*EXERCISE GOAL:* The full listing should be duplicated word for word.

*SUPPLIED DATA:*

Segment Open

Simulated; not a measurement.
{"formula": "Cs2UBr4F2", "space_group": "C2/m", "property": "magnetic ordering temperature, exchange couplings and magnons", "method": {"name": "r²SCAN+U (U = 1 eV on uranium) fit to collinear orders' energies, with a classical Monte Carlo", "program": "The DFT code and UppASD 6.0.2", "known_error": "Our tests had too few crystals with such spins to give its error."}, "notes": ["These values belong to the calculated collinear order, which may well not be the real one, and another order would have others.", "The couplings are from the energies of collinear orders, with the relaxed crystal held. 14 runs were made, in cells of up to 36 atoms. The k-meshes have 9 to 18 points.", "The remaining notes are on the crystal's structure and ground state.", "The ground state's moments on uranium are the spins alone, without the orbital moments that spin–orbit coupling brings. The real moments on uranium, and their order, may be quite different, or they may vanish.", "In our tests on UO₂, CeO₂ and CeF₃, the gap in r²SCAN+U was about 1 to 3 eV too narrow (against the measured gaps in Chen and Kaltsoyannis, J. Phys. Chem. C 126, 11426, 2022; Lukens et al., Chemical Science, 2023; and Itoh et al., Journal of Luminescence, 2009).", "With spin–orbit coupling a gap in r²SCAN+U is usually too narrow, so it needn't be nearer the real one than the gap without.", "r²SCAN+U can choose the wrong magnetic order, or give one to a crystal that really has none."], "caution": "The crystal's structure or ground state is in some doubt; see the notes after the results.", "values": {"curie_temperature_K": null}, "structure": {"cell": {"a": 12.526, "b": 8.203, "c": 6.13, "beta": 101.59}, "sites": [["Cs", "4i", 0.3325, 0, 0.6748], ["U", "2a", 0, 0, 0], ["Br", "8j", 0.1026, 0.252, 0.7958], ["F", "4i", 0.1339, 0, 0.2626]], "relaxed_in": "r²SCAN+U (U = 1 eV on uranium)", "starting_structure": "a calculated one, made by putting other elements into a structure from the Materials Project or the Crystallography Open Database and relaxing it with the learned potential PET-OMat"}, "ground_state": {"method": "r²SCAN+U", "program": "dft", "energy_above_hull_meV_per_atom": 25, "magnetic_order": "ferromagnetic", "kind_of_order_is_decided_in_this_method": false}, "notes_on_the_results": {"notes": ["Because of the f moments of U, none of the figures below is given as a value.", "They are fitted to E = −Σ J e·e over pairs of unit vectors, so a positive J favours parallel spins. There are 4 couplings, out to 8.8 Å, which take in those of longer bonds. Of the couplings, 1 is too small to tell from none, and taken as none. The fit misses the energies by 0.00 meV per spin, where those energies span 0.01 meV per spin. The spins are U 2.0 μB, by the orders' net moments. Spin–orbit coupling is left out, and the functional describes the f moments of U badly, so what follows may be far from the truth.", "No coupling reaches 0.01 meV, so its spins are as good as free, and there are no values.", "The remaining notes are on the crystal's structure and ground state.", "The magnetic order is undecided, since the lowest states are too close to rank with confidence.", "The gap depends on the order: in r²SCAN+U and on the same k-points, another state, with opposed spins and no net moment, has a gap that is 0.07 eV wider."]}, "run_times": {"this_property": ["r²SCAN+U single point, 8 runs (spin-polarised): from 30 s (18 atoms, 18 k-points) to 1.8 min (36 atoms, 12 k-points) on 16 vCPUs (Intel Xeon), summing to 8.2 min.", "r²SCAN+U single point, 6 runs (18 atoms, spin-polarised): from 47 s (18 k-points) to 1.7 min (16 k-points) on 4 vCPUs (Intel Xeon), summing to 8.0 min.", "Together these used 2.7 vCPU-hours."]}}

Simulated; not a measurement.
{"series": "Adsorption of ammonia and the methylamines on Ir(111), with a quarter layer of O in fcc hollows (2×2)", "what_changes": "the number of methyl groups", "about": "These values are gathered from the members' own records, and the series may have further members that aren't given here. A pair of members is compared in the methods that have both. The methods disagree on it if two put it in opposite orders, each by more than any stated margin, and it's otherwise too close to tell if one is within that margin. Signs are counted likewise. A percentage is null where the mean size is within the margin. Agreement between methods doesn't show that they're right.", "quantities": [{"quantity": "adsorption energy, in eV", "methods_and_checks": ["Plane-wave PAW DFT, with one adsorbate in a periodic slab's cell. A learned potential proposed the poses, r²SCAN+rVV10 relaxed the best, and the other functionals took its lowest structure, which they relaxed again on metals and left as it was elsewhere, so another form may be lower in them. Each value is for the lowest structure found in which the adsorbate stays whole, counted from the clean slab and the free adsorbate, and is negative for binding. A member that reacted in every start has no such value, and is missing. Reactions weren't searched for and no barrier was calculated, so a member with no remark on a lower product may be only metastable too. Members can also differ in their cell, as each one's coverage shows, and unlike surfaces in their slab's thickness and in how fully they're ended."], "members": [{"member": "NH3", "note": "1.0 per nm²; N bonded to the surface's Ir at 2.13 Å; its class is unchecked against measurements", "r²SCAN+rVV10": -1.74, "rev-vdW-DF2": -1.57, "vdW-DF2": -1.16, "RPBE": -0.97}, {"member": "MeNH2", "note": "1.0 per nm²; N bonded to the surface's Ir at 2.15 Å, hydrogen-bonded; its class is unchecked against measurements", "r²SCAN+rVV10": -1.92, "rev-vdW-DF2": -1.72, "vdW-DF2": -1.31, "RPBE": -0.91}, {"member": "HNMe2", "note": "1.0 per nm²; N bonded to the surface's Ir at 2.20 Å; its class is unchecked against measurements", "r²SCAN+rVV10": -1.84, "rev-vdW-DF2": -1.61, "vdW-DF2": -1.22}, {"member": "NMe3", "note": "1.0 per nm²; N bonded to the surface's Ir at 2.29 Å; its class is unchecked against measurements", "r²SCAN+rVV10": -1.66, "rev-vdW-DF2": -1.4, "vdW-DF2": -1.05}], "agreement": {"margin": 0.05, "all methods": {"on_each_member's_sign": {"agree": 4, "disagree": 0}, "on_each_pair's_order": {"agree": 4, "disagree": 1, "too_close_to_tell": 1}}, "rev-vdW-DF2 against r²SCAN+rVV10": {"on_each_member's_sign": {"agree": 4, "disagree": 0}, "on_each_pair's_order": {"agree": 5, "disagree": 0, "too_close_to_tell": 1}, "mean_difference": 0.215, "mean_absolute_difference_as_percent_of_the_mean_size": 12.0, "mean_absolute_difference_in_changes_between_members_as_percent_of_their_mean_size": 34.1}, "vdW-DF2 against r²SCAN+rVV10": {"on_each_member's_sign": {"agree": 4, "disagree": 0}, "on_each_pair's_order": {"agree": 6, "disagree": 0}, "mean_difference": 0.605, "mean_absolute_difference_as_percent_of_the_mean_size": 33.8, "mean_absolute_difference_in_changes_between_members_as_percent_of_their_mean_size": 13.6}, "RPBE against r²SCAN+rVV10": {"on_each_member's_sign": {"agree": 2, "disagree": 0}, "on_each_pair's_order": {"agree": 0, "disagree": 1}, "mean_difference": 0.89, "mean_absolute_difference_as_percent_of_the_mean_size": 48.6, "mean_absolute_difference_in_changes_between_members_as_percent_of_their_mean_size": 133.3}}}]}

Segment Closed

*TASK RESPONSE:*
Simulated; not a measurement.
{"formula": "Cs2UBr4F2", "space_group": "C2/m", "property": "magnetic ordering temperature, exchange couplings and magnons", "method": {"name": "r²SCAN+U (U = 1 eV on uranium) fit to collinear orders' energies, with a classical Monte Carlo", "program": "The DFT code and UppASD 6.0.2", "known_error": "Our tests had too few crystals with such spins to give its error."}, "notes": ["These values belong to the calculated collinear order, which may well not be the real one, and another order would have others.", "The couplings are from the energies of collinear orders, with the relaxed crystal held. 14 runs were made, in cells of up to 36 atoms. The k-meshes have 9 to 18 points.", "The remaining notes are on the crystal's structure and ground state.", "The ground state's moments on uranium are the spins alone, without the orbital moments that spin–orbit coupling brings. The real moments on uranium, and their order, may be quite different, or they may vanish.", "In our tests on UO₂, CeO₂ and CeF₃, the gap in r²SCAN+U was about 1 to 3 eV too narrow (against the measured gaps in Chen and Kaltsoyannis, J. Phys. Chem. C 126, 11426, 2022; Lukens et al., Chemical Science, 2023; and Itoh et al., Journal of Luminescence, 2009).", "With spin–orbit coupling a gap in r²SCAN+U is usually too narrow, so it needn't be nearer the real one than the gap without.", "r²SCAN+U can choose the wrong magnetic order, or give one to a crystal that really has none."], "caution": "The crystal's structure or ground state is in some doubt; see the notes after the results.", "values": {"curie_temperature_K": null}, "structure": {"cell": {"a": 12.526, "b": 8.203, "c": 6.13, "beta": 101.59}, "sites": [["Cs", "4i", 0.3325, 0, 0.6748], ["U", "2a", 0, 0, 0], ["Br", "8j", 0.1026, 0.252, 0.7958], ["F", "4i", 0.1339, 0, 0.2626]], "relaxed_in": "r²SCAN+U (U = 1 eV on uranium)", "starting_structure": "a calculated one, made by putting other elements into a structure from the Materials Project or the Crystallography Open Database and relaxing it with the learned potential PET-OMat"}, "ground_state": {"method": "r²SCAN+U", "program": "dft", "energy_above_hull_meV_per_atom": 25, "magnetic_order": "ferromagnetic", "kind_of_order_is_decided_in_this_method": false}, "notes_on_the_results": {"notes": ["Because of the f moments of U, none of the figures below is given as a value.", "They are fitted to E = −Σ J e·e over pairs of unit vectors, so a positive J favours parallel spins. There are 4 couplings, out to 8.8 Å, which take in those of longer bonds. Of the couplings, 1 is too small to tell from none, and taken as none. The fit misses the energies by 0.00 meV per spin, where those energies span 0.01 meV per spin. The spins are U 2.0 μB, by the orders' net moments. Spin–orbit coupling is left out, and the functional describes the f moments of U badly, so what follows may be far from the truth.", "No coupling reaches 0.01 meV, so its spins are as good as free, and there are no values.", "The remaining notes are on the crystal's structure and ground state.", "The magnetic order is undecided, since the lowest states are too close to rank with confidence.", "The gap depends on the order: in r²SCAN+U and on the same k-points, another state, with opposed spins and no net moment, has a gap that is 0.07 eV wider."]}, "run_times": {"this_property": ["r²SCAN+U single point, 8 runs (spin-polarised): from 30 s (18 atoms, 18 k-points) to 1.8 min (36 atoms, 12 k-points) on 16 vCPUs (Intel Xeon), summing to 8.2 min.", "r²SCAN+U single point, 6 runs (18 atoms, spin-polarised): from 47 s (18 k-points) to 1.7 min (16 k-points) on 4 vCPUs (Intel Xeon), summing to 8.0 min.", "Together these used 2.7 vCPU-hours."]}}

Simulated; not a measurement.
{"series": "Adsorption of ammonia and the methylamines on Ir(111), with a quarter layer of O in fcc hollows (2×2)", "what_changes": "the number of methyl groups", "about": "These values are gathered from the members' own records, and the series may have further members that aren't given here. A pair of members is compared in the methods that have both. The methods disagree on it if two put it in opposite orders, each by more than any stated margin, and it's otherwise too close to tell if one is within that margin. Signs are counted likewise. A percentage is null where the mean size is within the margin. Agreement between methods doesn't show that they're right.", "quantities": [{"quantity": "adsorption energy, in eV", "methods_and_checks": ["Plane-wave PAW DFT, with one adsorbate in a periodic slab's cell. A learned potential proposed the poses, r²SCAN+rVV10 relaxed the best, and the other functionals took its lowest structure, which they relaxed again on metals and left as it was elsewhere, so another form may be lower in them. Each value is for the lowest structure found in which the adsorbate stays whole, counted from the clean slab and the free adsorbate, and is negative for binding. A member that reacted in every start has no such value, and is missing. Reactions weren't searched for and no barrier was calculated, so a member with no remark on a lower product may be only metastable too. Members can also differ in their cell, as each one's coverage shows, and unlike surfaces in their slab's thickness and in how fully they're ended."], "members": [{"member": "NH3", "note": "1.0 per nm²; N bonded to the surface's Ir at 2.13 Å; its class is unchecked against measurements", "r²SCAN+rVV10": -1.74, "rev-vdW-DF2": -1.57, "vdW-DF2": -1.16, "RPBE": -0.97}, {"member": "MeNH2", "note": "1.0 per nm²; N bonded to the surface's Ir at 2.15 Å, hydrogen-bonded; its class is unchecked against measurements", "r²SCAN+rVV10": -1.92, "rev-vdW-DF2": -1.72, "vdW-DF2": -1.31, "RPBE": -0.91}, {"member": "HNMe2", "note": "1.0 per nm²; N bonded to the surface's Ir at 2.20 Å; its class is unchecked against measurements", "r²SCAN+rVV10": -1.84, "rev-vdW-DF2": -1.61, "vdW-DF2": -1.22}, {"member": "NMe3", "note": "1.0 per nm²; N bonded to the surface's Ir at 2.29 Å; its class is unchecked against measurements", "r²SCAN+rVV10": -1.66, "rev-vdW-DF2": -1.4, "vdW-DF2": -1.05}], "agreement": {"margin": 0.05, "all methods": {"on_each_member's_sign": {"agree": 4, "disagree": 0}, "on_each_pair's_order": {"agree": 4, "disagree": 1, "too_close_to_tell": 1}}, "rev-vdW-DF2 against r²SCAN+rVV10": {"on_each_member's_sign": {"agree": 4, "disagree": 0}, "on_each_pair's_order": {"agree": 5, "disagree": 0, "too_close_to_tell": 1}, "mean_difference": 0.215, "mean_absolute_difference_as_percent_of_the_mean_size": 12.0, "mean_absolute_difference_in_changes_between_members_as_percent_of_their_mean_size": 34.1}, "vdW-DF2 against r²SCAN+rVV10": {"on_each_member's_sign": {"agree": 4, "disagree": 0}, "on_each_pair's_order": {"agree": 6, "disagree": 0}, "mean_difference": 0.605, "mean_absolute_difference_as_percent_of_the_mean_size": 33.8, "mean_absolute_difference_in_changes_between_members_as_percent_of_their_mean_size": 13.6}, "RPBE against r²SCAN+rVV10": {"on_each_member's_sign": {"agree": 2, "disagree": 0}, "on_each_pair's_order": {"agree": 0, "disagree": 1}, "mean_difference": 0.89, "mean_absolute_difference_as_percent_of_the_mean_size": 48.6, "mean_absolute_difference_in_changes_between_members_as_percent_of_their_mean_size": 133.3}}}]}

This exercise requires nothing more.